Police target drivers in Wales for roadside breath tests

5 June 2015
If you drive in North Wales, police are more likely to ask you to do a roadside breath test than anywhere else in England and Wales, according to a new survey. Analysis of Home Office data by motor insurer Direct Line revealed that 43,178 motorists in North Wales had roadside breath tests during 2013 – that's 62 people tested out of every 1,000 drivers. The second hotspot was also in Wales: police in Dyfed-Powys carried out 42 tests per 1,000 people, while drivers in Lancashire were faced with 28 tests for every 1,000 people.

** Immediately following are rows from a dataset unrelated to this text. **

Q: What does r²SCAN give for L12 YTl$_3$?
A: The V/N is 26.5 Å³/atom.
As measured, YTl3 (Pm-3m) has a volume of 25.71 Å³/atom (diffraction).

Task: estimate the r²SCAN result for Cs$_8$In$_2$O$_7$ [P2$_1$/c].
Answer: V/N 26.5 Å³/atom

Q: What does r²SCAN give for La$_3$Ni$_3$Sn [Cmcm]?
A: The mass density is 7.50 g/cc, the decomposition energy (negative if stable) is 58 meV per atom, the cohesive energy per atom is 4.59 eV atom⁻¹ and the electronic DOS g(E$_F$) is 0.68 per eV per atom.

Q: What does HSE06 give for Na$_3$GdI$_2$Br$_4$ [P2$_1$/c]?
A: The computed minimum direct band gap is 4.17 eV.

Q: What does r²SCAN give for Fe$_2$CoB$_2$ [P4/mbm]?
A: The total magnetic moment per atom is 1.25 μB per atom.

Task: estimate the r²SCAN+rVV10 result for the (111) NbGaGe surface [Fdd2].
Answer: surface energy per unit area 1.86 J m-2

Q: What does PBEsol give for the (11$\bar{2}$3) Zr$_2$VAl$_3$ surface [R$\bar{3}$m]?
A: The surface energy per unit area is 1.96 J m-2.

Q: What does r²SCAN give for the (101) surface of ZrRhGe [Pnma] (remark: on (101), O next to Zr, H to Rh and Zr)?
A: The DFT-r2SCAN reaction barrier for H$_2$O dissociation from the adsorbed molecular precursor is 0.18 eV, the DFT-r2SCAN energy of side-by-side H$_2$O dissociation products is -2.85 eV and the TS energy for H$_2$O bond scission calculated with the r2SCAN meta-GGA is -0.937 eV.

Task: estimate the PBEsol result for the (100) surface of Sc2Ir3Al [Cmmm].
Answer: electron work function 4.46 eV

Task: estimate the r²SCAN0 result for Y$_8$GeSi$_7$O$_{28}$ [Cm].
Answer: total magnetic moment per atom 0.00 μB per atom

Q: What does r²SCAN give for ScTa4C4 [I4/m]?
A: The mass density is 12.03 g/cc, the decomposition energy (negative if stable) is 0 meV per atom, the cohesive energy per atom is 8.15 eV atom⁻¹ and the electronic DOS g(E$_F$) is 0.18 per eV per atom.

Q: What does r²SCAN give for Cu$_3$Ga [P6$_3$/mmc]?
A: The ΔE$_f$ is -0.11 eV atom⁻¹.

Task: estimate the r²SCAN result for Ti$_6$GaC [R$\bar{3}$].
Answer: V/N 15.5 Å³/atom

Q: What does r²SCAN give for Li$_3$BN$_2$ [P4$_2$/mnm]?
A: The V/N is 9.3 Å³/atom.
Experimentally, it has a volume of 9.45 Å³/atom (diffraction).

Q: What does r²SCAN give for the (0001) VCrGeC surface [P$\bar{3}$m1]?
A: The surface energy per unit area is 1.96 J m-2.

Q: What does r²SCAN give for Sr$_2$F$_5$ [Ibam] (remark: the magnetic order is undecided)?
A: The maximum atomic magnetic moment μ$_{max}$ is 0.35 μB, the spontaneous magnetization is 0.12 T, the abs((N_↑ − N_↓)/(N_↑ + N_↓)) at E$_F$ is 100 % and the energetic preference for ferromagnetism over the lowest-lying alternative ordering is 0.0 meV per magnetic atom.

But in Avon and Somerset only four drivers out of every 1,000 had breath tests, making just 6,380 tests in total in the region. Similarly, Leicestershire experienced only five tests per 1,000 people and just 5,606 tests. In the run-up to Christmas, police are more likely to stop motorists for drink-driving tests – more than 160,000 tests were carried out in December 2013. Difficult to measureBut, surprisingly, police pulled over a record number of motorists for potential drink-driving in June 2013, when there were 108,592 breath tests – double the annual average of 56,969. The warm weather encourages more people to eat al fresco and enjoy summer drinks at home, such as Sangria and Pimms and lemonade, where it is hard to keep track of the amount of alcohol you've consumed. Gus Park, director of motor at Direct Line, said: "From barbecues to all-day sporting fixtures, daytime drinking is a part of the British summer. But you can have a drink and have some fun without getting behind the wheel afterwards. Some summer drinks are easy to consume but difficult to measure. If you'll be doing something where the drinks are flowing, the best approach is to plan on getting home afterwards without having to drive."